Before it is cancelled, a carbon offset can be considered a market commodity that represents a reduction in GHG emissions. Although most buyers of offsets use them for compliance purposes in a cap-and-trade GHG emission trading scheme, some entities purchase carbon offsets to become carbon neutral. This is called the voluntary market.
The compliance market involves companies, governments, or other entities that buy carbon offsets to comply with caps on the total amount of CO2 they are allowed to emit. This market is currently much larger than the voluntary market, in which individuals, companies, or governments purchase carbon offsets to mitigate their own GHG emissions from transportation, electricity use, and other sources without being constrained to reduce or offset their emissions. Voluntary carbon offsetting is particularly popular in Western countries that have become aware of and concerned about the potentially negative environmental effects of climate change.
Voluntary carbon offsetting is particularly popular in Western countries that are concerned about the potentially negative environmental effects of climate change

Offsets are typically achieved through the financial support of projects that reduce the emission of GHGs. The Kyoto Protocol established the Clean Development Mechanism (CDM) and Joint Implementation, which validate and measure projects to ensure they produce real benefits and are genuinely “additional” activities. Additionality is the fundamental criterion for the recognition of a project. Under this criterion, the project developers must, from a business-as-usual scenario, show that their project will result in GHG emissions reductions that would not occur otherwise. The difference between the level of emissions in the business-as-usual scenario and in the scenario with the CDM or Joint Implementation project determines rights to carbon credits (certified emissions reductions with the CDM, emission reduction units with the Joint Implementation). The additionality test is essentially composed of three elements: environmental additionality (does the project reduce emissions below the business-as-usual scenario?), investment additionality (does access to carbon credits make the project viable?), and technological additionality (does the project lead to a transfer of technologies in the host country?). The Marrakesh Accords implicitly recognized that investment additionality can be a means of proving the environmental additionality of the project but that it is not necessarily the only way (other barriers to investment such as technological barriers or availability of capital may also prove the environmental additionality of a project). Finally, economic additionality is also considered. This implies that the capital provided by the developed countries is not used as a substitute for traditional aid to developing countries.

------

Use the text on carbon offsets to answer the following questions.
(a) Which market is currently much larger, the compliance market or the voluntary market?
(b) Which two mechanisms did the Kyoto Protocol establish?
(c) What does economic additionality imply about the capital provided by the developed countries?

Dataset content »
------

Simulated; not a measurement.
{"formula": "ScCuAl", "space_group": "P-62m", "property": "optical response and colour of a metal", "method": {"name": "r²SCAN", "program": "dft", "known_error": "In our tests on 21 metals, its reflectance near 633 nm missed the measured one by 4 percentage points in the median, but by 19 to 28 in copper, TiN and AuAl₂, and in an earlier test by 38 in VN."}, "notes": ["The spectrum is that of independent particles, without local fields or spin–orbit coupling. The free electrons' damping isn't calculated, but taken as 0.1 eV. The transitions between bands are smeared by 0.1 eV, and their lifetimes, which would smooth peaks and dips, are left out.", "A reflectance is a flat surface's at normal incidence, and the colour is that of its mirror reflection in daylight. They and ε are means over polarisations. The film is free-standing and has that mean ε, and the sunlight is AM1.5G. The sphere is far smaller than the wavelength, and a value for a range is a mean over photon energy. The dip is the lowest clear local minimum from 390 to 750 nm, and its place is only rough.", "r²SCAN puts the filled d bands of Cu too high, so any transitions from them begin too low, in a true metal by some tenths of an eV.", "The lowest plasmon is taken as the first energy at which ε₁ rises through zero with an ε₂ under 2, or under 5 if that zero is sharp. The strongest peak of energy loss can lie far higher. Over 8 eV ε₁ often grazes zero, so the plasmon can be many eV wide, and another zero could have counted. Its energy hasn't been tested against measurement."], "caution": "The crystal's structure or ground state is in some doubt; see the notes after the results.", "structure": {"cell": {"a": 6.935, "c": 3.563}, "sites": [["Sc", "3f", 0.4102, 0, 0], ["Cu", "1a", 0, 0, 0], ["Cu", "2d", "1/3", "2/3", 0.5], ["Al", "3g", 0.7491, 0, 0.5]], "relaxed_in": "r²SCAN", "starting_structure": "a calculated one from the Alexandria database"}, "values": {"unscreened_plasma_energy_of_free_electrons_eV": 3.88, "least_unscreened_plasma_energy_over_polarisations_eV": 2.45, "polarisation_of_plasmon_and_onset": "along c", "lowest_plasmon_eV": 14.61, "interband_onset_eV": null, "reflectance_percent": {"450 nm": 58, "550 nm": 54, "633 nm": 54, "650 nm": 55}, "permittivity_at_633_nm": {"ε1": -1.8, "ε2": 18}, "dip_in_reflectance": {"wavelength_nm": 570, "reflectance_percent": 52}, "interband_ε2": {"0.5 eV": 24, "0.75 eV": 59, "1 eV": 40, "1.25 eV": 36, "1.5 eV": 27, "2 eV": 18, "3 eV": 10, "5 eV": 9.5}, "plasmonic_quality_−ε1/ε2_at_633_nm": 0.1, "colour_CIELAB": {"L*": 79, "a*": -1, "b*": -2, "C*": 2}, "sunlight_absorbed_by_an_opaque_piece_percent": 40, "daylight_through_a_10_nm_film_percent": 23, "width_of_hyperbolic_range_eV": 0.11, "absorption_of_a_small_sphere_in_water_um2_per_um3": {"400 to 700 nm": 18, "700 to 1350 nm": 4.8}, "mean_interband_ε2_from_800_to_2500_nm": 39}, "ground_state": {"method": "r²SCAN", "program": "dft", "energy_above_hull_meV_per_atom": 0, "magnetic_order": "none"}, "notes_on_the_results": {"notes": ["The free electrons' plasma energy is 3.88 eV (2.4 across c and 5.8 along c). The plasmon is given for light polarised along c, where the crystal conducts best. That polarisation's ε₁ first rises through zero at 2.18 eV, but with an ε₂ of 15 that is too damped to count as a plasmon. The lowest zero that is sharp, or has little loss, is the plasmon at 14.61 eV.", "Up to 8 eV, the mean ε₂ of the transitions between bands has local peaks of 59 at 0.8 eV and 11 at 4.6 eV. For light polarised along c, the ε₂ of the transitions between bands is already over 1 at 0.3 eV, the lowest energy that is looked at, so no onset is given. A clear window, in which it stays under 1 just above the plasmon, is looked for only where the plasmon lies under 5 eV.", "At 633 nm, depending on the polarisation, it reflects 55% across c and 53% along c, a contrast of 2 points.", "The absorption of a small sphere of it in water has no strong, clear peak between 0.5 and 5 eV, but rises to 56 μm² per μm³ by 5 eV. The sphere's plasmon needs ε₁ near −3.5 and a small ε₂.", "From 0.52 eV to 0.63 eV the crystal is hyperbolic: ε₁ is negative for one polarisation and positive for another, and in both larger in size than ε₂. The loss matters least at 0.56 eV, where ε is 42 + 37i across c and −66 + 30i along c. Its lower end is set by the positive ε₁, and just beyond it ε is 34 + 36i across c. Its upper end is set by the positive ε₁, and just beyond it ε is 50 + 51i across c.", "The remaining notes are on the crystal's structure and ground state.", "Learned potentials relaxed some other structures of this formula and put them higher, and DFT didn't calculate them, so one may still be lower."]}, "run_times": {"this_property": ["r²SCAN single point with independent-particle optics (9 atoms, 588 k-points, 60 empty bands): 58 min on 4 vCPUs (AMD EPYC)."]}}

------

Answer to the exercise »
(a) The compliance market is currently much larger.
(b) The Kyoto Protocol established the Clean Development Mechanism (CDM) and Joint Implementation.
(c) It implies that this capital is not used as a substitute for traditional aid to developing countries.